Different martial arts and every school or club within styles have different standards as far as what is expected from their students. If the students are not willing to give, perhaps the particular martial art is not for them. You can lead a student to knowledge, but you can't make them absorb it.

One of the things that differentiates a "real" martial artist from a "want to be" martial artist is the level of commitment they have to their training. To be a martial artist you don't have to give up your life and spend every waking moment meditating, doing forms (katas) or hitting a punching bag. But you do have to have a drive to improve yourself, to constantly be better. This is one of the qualities of the martial artists that crosses over into their everyday lives.

To fulfill this drive means that you must push yourself. And pushing yourself does mean enduring pain. It means enduring slightly more muscle fatigue and exhaustion today than you did yesterday by forcing your pain tolerance a bit higher. If you are whimpering because you are tired, you have one of three options. You can either leave the class and try again next time. You can leave the class and give up all together or you can suck it up and dig deep down inside and struggle through the class or sash grading. Everyone in the class has been there including the instructors. I never make my student go through something that I haven't experienced myself before. If I push my students it's because I care for them a great deal and I want them to succeed in Kung Fu and in life.
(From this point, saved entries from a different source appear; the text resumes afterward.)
Calculated properties

Calculations on the product complex of the gas-phase abstraction Ni(acac)2 + OH → Ni(CH3C(O)CHC(CH2)O)(acac) + H2O (quartet; acac: acetylacetonate) with PW6B95-D3(BJ)//ωB97X-D3(BJ) (remark: not checked against measurements; a ground state's spin is unsure) yield a H − H(separated reactants) at 298 K of -143.4 kJ mol⁻¹.
Calculations on the gas-phase reaction CH3C(CH3)C(CH3)CH3 → CH3C(CH2)C(CH3)CH3 + H with a collision-limit estimate on ωB97M-V//PBE0-D3(BJ) with Lindemann falloff (remark: not checked against measurements) yield a log k upper limit (base 10, k in s⁻¹) at 300 °C and 100 Pa N₂ of -15.2.
Calculations on an In atom (neighbours O at 2.10, 2.12, 2.18, 2.19, 2.24 and 2.28 Å; nearest metal Ga at 3.21 Å) in In-Ga-O in the amorphous phase (In:Ga at. ratio 1:1) (defect-free, melt-quenched sample 1) with r²SCAN ΔSCF (remark: not checked against measurements; a learned potential made the glass) yield an In 3d BE shift vs. mean In BE of the defect-free film of -0.26 eV.
With LAK, we obtain for HfCu₂P₂ (space group P3̄m1) (DFT-r2SCAN optimised crystal structure) an average Fermi velocity of 6.15 ×10⁵ m/s.
With r²SCAN with HSE06 band edges, we obtain for W on Al's site in InAl7N8 (space group Cm) (an ordered alloy, on the 4b site with 4 N neighbours at a mean 1.90 Å) a zero-phonon line energy E_ZPL for capture of a hole by the defect with charge +1 of 2.28 eV, a reorganization energy for hole capture by the q = +1 defect of 0.74 eV, a mean phonon energy of the q → q + 1 hole-capture transition with q = +1 of 83 meV, a lower limit on the Huang–Rhys factor for hole capture by a center of charge +1 of 9.0, a classical NMP hole-capture barrier (initial charge state +1) of 0.79 eV and an emission linewidth at 300 K for hole capture by the +1 charge state of 0.61 eV.
With r²SCAN + spin-orbit coupling, we obtain for Chevrel-phase TlMo₆Se₈ (DFT-r2SCAN optimised crystal structure) an average Fermi velocity of 1.48 ×10⁵ m/s.
With r²SCAN on r²SCAN+rVV10 geometries, we obtain for intact adsorbed aniline on AlN(101̄0) (clean surface) (surface coverage 1.08 nm⁻²) a ΔVL on adsorption with respect to the adsorbate-free substrate of -1.19 eV.
Calculations on the reaction HF(g) → HF(surface, split or whole) on initially clean wurtzite ZnO(101̄0) surface after adsorption of 0.7 HF molecules per nm² (1.34 nm² slab cell) with rev-vdW-DF2//r²SCAN+rVV10 (remark: not checked against measurements) yield a ΔEr averaged over coverage from 0 to this value of -1.32 eV.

- K6MnF8 (Fm-3m): r2SCAN+U bulk modulus 34 GPa
- SrCd2 (Imma): r2SCAN meta-GGA ρ_calc 5.96 g cm⁻³, decomposition energy ΔE_d (compound minus competing phases) -50 meV atom⁻¹, cohesive energy of the solid 1.69 eV per atom, density of states at the Fermi level 0.60 per eV per atom
- wurtsalt ZnZrN2: r2SCAN meta-GGA mean atomic volume 12.3 Å³ per atom
- Sc3AlB (Pm-3m): RPA on RPBE's orbitals, for r2SCAN's lowest face surface energy in the random phase approximation 1.31 J m-2
- AsSe2 (C2): r2SCAN+rVV10 ρ_calc 4.83 g cm⁻³, decomposition energy ΔE_d (compound minus competing phases) 14 meV atom⁻¹, cohesive energy of the solid 2.92 eV per atom
- BaSrMgWO6 (F-43m), (110) surface: HSE06, as a correction to r2SCAN (remark: about 0.5 eV less on a face of like energy) HSE06 electron affinity 2.58 eV, ionisation energy (IE) of the most stable crystal face calculated with HSE06 6.99 eV
- Fe3Ni6Ga (P21/m), (101) surface: r2SCAN meta-GGA workfunction 4.34 eV
- SnO (Cmce): HSE06+D3 calculated smallest direct gap 2.35 eV, calculated band gap with SOC 1.86 eV, ρ_calc 6.68 g cm⁻³, decomposition energy ΔE_d (compound minus competing phases) 218 meV atom⁻¹; vs measured: SnO (P4/nmm): smallest direct gap 2.27 eV, band gap 0.7 eV (indirect, optical absorption); SnO (tP4, P4/nmm): density 6.45 g/cm³
- Ho2GaSe (Cmcm): r2SCAN meta-GGA ρ_calc 8.57 g cm⁻³, decomposition energy ΔE_d (compound minus competing phases) -11 meV atom⁻¹, density of states at the Fermi level 0.36 per eV per atom
- scheelite-type BaWO4 (I41/a): B3LYP, of the electrons alone, at long wavelengths refr. index 1.752, birefringence 0.005; vs measured: refractive index 1.84 (tetragonal, at 1064 nm)
- YNi2Si (Pnma), (110) surface, nonmagnetic calculation: r2SCAN meta-GGA surface formation energy 1.60 J m-2
- Fe2Ni2Ga (R-3m): r2SCAN meta-GGA magnetic moment 1.34 Bohr magnetons per atom
- Sm3Cu3Sb4 (I-43d), substitutional magnesium impurity at the copper site (Mg_{Cu}): a hydrogen-like model (on r2SCAN's band mass) (remark: a hydrogen-like estimate; 4f levels left out) donor level below the CBM 0.00 eV, deepest defect level measured from the nearest band edge 0.00 eV
- Rb2ZnGeTe4 (I-42m): r2SCAN+rVV10 bulk modulus 22 GPa
- BaSrYWO6 (P-1): r2SCAN+rVV10 ρ_calc 6.90 g cm⁻³, decomposition energy ΔE_d (compound minus competing phases) 55 meV atom⁻¹, cohesive energy of the solid 6.56 eV per atom
- zinc-blende BeO: HSE06 hybrid DFT E_f -2.86 eV per atom; vs measured: BeO (P63mc): formation enthalpy -609.4 kJ/mol (298 K, Kubaschewski thermochemical tables)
Simulation summary

| crystal | space group | system | theory | remark | theoretical energy band gap [eV] | measured |
|---|---|---|---|---|---|---|
| SrPb2S3 | P-3m1, trigonal | - | PBE0-1/3 | - | 2.67 | - |
| Hf2ZrLiN | P4/mmm, tetragonal | - | LDA | - | 0.00 | - |
| HfTiN2O | I4mm, tetragonal | - | GLLB-SC | - | 2.41 | - |
| SrRh2P2 | P3221, trigonal | - | PBEsol | doubtful: the gap is so narrow that the bands may be crossed or inverted | 0.14 | - |
| TiTaC | I41md, tetragonal | - | HSE06 | - | 0.00 | - |
| dibarium pyrophosphate | C2/m, monoclinic | - | HSE06 | - | 6.47 | - |
| beta′-molybdic anhydride | - | +4.5% shear deformation between [010] and [001] | PBE0+SOC | - | 3.61 | unstrained MoO3 (Pnma): band gap 2.9 eV |
| GaBr2I | C2/m, monoclinic | - | HSE06 | - | 2.41 | - |
| ordered Sn0.125Ge0.75Si0.125 | P3m1, trigonal | - | optB88-vdW | - | 0.00 | - |
| antiperovskite Sc3AlC | Pm-3m, cubic | - | HISS | - | 0.00 | - |
| ordered HgS0.4Se0.4Te0.2 | I-4m2, tetragonal | - | HSE06 | - | 0.00 | - |
| H4PbNCl3 | R3, rhombohedral | at 12 GPa | HSE06 | - | 4.19 | - |
| chalcopyrite CGSe | I-42d, tetragonal | - | mBJ | - | 1.02 | band gap 1.68 eV (chalcopyrite, 300 K) |
| AlCuN | P4/nmm, tetragonal | at 12 GPa | PBEsol | - | 0.00 | - |
| Zr3PdZn2 | P4mm, tetragonal | - | r2SCAN | - | 0.00 | - |
| MnFe2Co3 | P4/mmm | -2.4% biaxial strain in the (110) plane | LDA | - | 0.00 | - |
| dicopper tin trisulfide | Imm2, orthorhombic | -2% isotropic strain within the (001) plane | PBEsol | - | 0.00 | - |
| Mg2Sc2Pt3 | R-3m | - | rSCAN | - | 0.00 | - |
| LaPtIn3 | I4mm, tetragonal | -2% isotropic strain within the (001) plane | HISS | - | 0.00 | - |
| Cu2HgSiSTeSe2 | Cm, monoclinic | - | HSE06 | - | 1.03 | - |
| CdAgCl3 | P-31m | - | r2SCAN | - | 2.81 | - |
| In2AlP2As | I-4m2 | +0.8% biaxial strain in the (001) plane | MN15-L | - | 1.61 | - |
| IrC2 | Immm, orthorhombic | in the unit cell of IrB2 | HSE06 | - | 0.00 | - |
| half-Heusler HfPtGe | F-43m, cubic | at 15 GPa | PBEsol | - | 1.31 | - |
| Ti3TaNb2Mo3Al3 | Cmm2, orthorhombic | - | r2SCAN | - | 0.00 | - |
| caesium hydride | R3m, rhombohedral | - | HSE06 | - | 3.36 | CsH (Fm-3m): band gap 4.4 eV (at zero pressure) |
| Ag2CdGeTe4 | I-42m | on the lattice of Ag2CdSiTe4 | PBEsol | - | 0.00 | - |
| PbCd2Se3 | Imm2, orthorhombic | in the unit cell of PbCd2S3 | DD-RSH-CAM | - | 2.05 | - |
| Ca3AlO | Pm-3m, cubic | -0.5% uniaxial strain parallel to [110] | HSE06 | - | 0.00 | - |
| Ir4SO3Cl4 | P3m1 | - | DD-PBE0 | - | 1.95 | - |
| aluminium orthophosphate | P21, monoclinic | +2.4% (001) biaxial strain, out-of-plane dimension fixed | LDA | - | 5.60 | unstrained AlPO4 (phase not stated): optical gap 8.1 eV |
| Pd4Se | P-421c, tetragonal | +3.6% uniaxial strain parallel to [001] | HSE06 | - | 0.00 | unstrained Pd4Se (P-421c): band gap 0 eV (a metal, no gap) |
Simulation summary

When Mg2Er [Fd-3m] is calculated with PBEsol+SOC, the magnetic moment is 0.76 μB per atom.
When Pb4SnS3Se2 [Imm2] is calculated with r2SCAN, the lattice constant a is 4.256 Å, the lattice constant b is 6.038 Å, the lattice constant c is 21.32 Å, the density is 7.284 g/cm³, the mean distance to the nearest neighbour is 2.976 Å and the mean distance from Se to its 6 nearest neighbours is 3.043 Å.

First-principles data

- PuGdO4 (I41/amd): r²SCAN+U magnetic moment 1.67 μB per atom
- RbFeF4 (P4/mmm): r²SCAN+U K/μ 3.32, longitudinal speed of sound 4.57 km s⁻¹, transverse elastic wave velocity vt 2.12 km s⁻¹, vm 2.39 km s⁻¹, θD 281 K, κph,min 0.77 W/(m·K)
{"compound": "orthorhombic SiGe", "space_group": "Fmmm, no. 69", "method": "DFT-r2SCAN", "average volume per atom [A^3/atom]": 22.6}
{"compound": "tetragonal RbNaCa2AsSb", "space_group": "P4mm, no. 99", "method": "DFT (LDA)", "average volume per atom [A^3/atom]": 33.4}
{"compound": "Ga6P2As3Sb", "space_group": "Pmm2", "method": "GFN1-xTB (tight binding)", "average volume per atom [A^3/atom]": 24.2}
{"compound": "cubic TaV3", "space_group": "Fm-3m, no. 225", "method": "PET-MAD-S 1.6 (machine-learned potential)", "average volume per atom [A^3/atom]": 14.7}
{"compound": "rhombohedral BaHfAs2", "space_group": "R-3m, no. 166", "method": "OFR2", "average volume per atom [A^3/atom]": 25.8}
{"compound": "tetragonal BeNaAgSiSe4", "space_group": "I-4, no. 82", "method": "SCAN+rVV10", "average volume per atom [A^3/atom]": 22.5}
{"compound": "CsKAuBi", "space_group": "Ama2", "method": "DFT-PBEsol", "average volume per atom [A^3/atom]": 38.8}
{"compound": "rhombohedral Mg2SeTe", "space_group": "R-3m, no. 166", "system": "uniaxially strained by -0.5% along [1-100]", "method": "DFT-HSE06", "average volume per atom [A^3/atom]": 23.0}
{"compound": "Zr2AuC", "space_group": "P63/mmc", "method": "r2SCAN+SOC", "average volume per atom [A^3/atom]": 17.0}
{"compound": "trigonal Hf2Ru", "space_group": "P-3m1, no. 164", "method": "PET-MAD-S 1.6 (machine-learned potential)", "average volume per atom [A^3/atom]": 18.3}
{"compound": "trigonal AuSnSb", "space_group": "P3m1, no. 156", "system": "at p = 3 GPa", "method": "MS-PBEl", "average volume per atom [A^3/atom]": 23.6}
{"compound": "tetragonal KRbSr2Bi2", "space_group": "P4mm, no. 99", "method": "SG4", "average volume per atom [A^3/atom]": 46.0}
{"compound": "rhombohedral SiGe3", "space_group": "R3m, no. 160", "method": "DFT-r2SCAN", "average volume per atom [A^3/atom]": 22.1}
{"compound": "monoclinic Cu2GeS3", "system": "uniaxially strained by +0.8% along [001]", "method": "r2SCAN+D3(BJ)", "average volume per atom [A^3/atom]": 18.0}
{"compound": "orthorhombic BeZnS2", "space_group": "Pmc2_1, no. 26", "method": "SG4", "average volume per atom [A^3/atom]": 16.5}
{"compound": "lonsdaleite Ge", "system": "(11-20) in-plane biaxial strain of -1.2%", "method": "Tersoff (force field)", "average volume per atom [A^3/atom]": 22.2, "measured": "unstrained Ge (Fd-3m): volume 22.63 Å³/atom (298 K, diffraction)"}
{"compound": "orthorhombic Mo2RhCo", "space_group": "Pmmm, no. 47", "system": "uniaxially strained by +3.6% along [001]", "method": "DFT-HSE06", "average volume per atom [A^3/atom]": 13.7}
{"compound": "Li2SnSTe2", "space_group": "P3m1", "method": "DFT (LDA)", "average volume per atom [A^3/atom]": 22.1}
{"compound": "Zr2Ti2GeSi", "space_group": "P4mm", "system": "+1% biaxial strain in the (001) plane", "method": "rVV10", "average volume per atom [A^3/atom]": 18.5}
{"compound": "Ag4Br3I", "space_group": "Pm-3m", "method": "PBE0", "average volume per atom [A^3/atom]": 25.9}
{"compound": "tetragonal Pd2Cu2InSn", "space_group": "I4mm, no. 107", "method": "vdW-DF2", "average volume per atom [A^3/atom]": 19.3}
{"compound": "tetragonal CuBS2", "space_group": "I-42d, no. 122", "system": "(110) in-plane biaxial strain of +2%", "method": "DFT-r2SCAN", "average volume per atom [A^3/atom]": 14.5}
{"compound": "monoclinic Nb6Pt3Cu2Ni", "space_group": "C2/m, no. 12", "method": "DFT-r2SCAN", "average volume per atom [A^3/atom]": 15.4}
{"compound": "MgHg2Te3", "space_group": "Imm2", "system": "at 6 GPa", "method": "DFT-r2SCAN", "average volume per atom [A^3/atom]": 31.0}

What possible benefits can training like this have? Well, very few if you train to exhaustion all the time. You'd be so tired that you'd never have a chance to reap the benefits of the training. We all need "downtime" to recover. But what you do get from hard classes and gradings like these is the realization that you survived. Everything else aside, you made it through and that's what matters. This is the only way that we can improve, by pushing ourselves to just past the point where you thought you could go. We almost all underestimate our ability and pushing ourselves is an invaluable, eye-opening experience.

The thing I care about most when I'm teaching is whether or not my students want to be there. Not everyone is going to be a world champion, but as long as they push themselves and they allow me to push them, as long as there's that fire burning inside them that signifies that they want to succeed, a good instructor can fan those flames to overcome any obstacle in their development to make a good martial artist out of them. But when a student doesn't care, no one can make them care.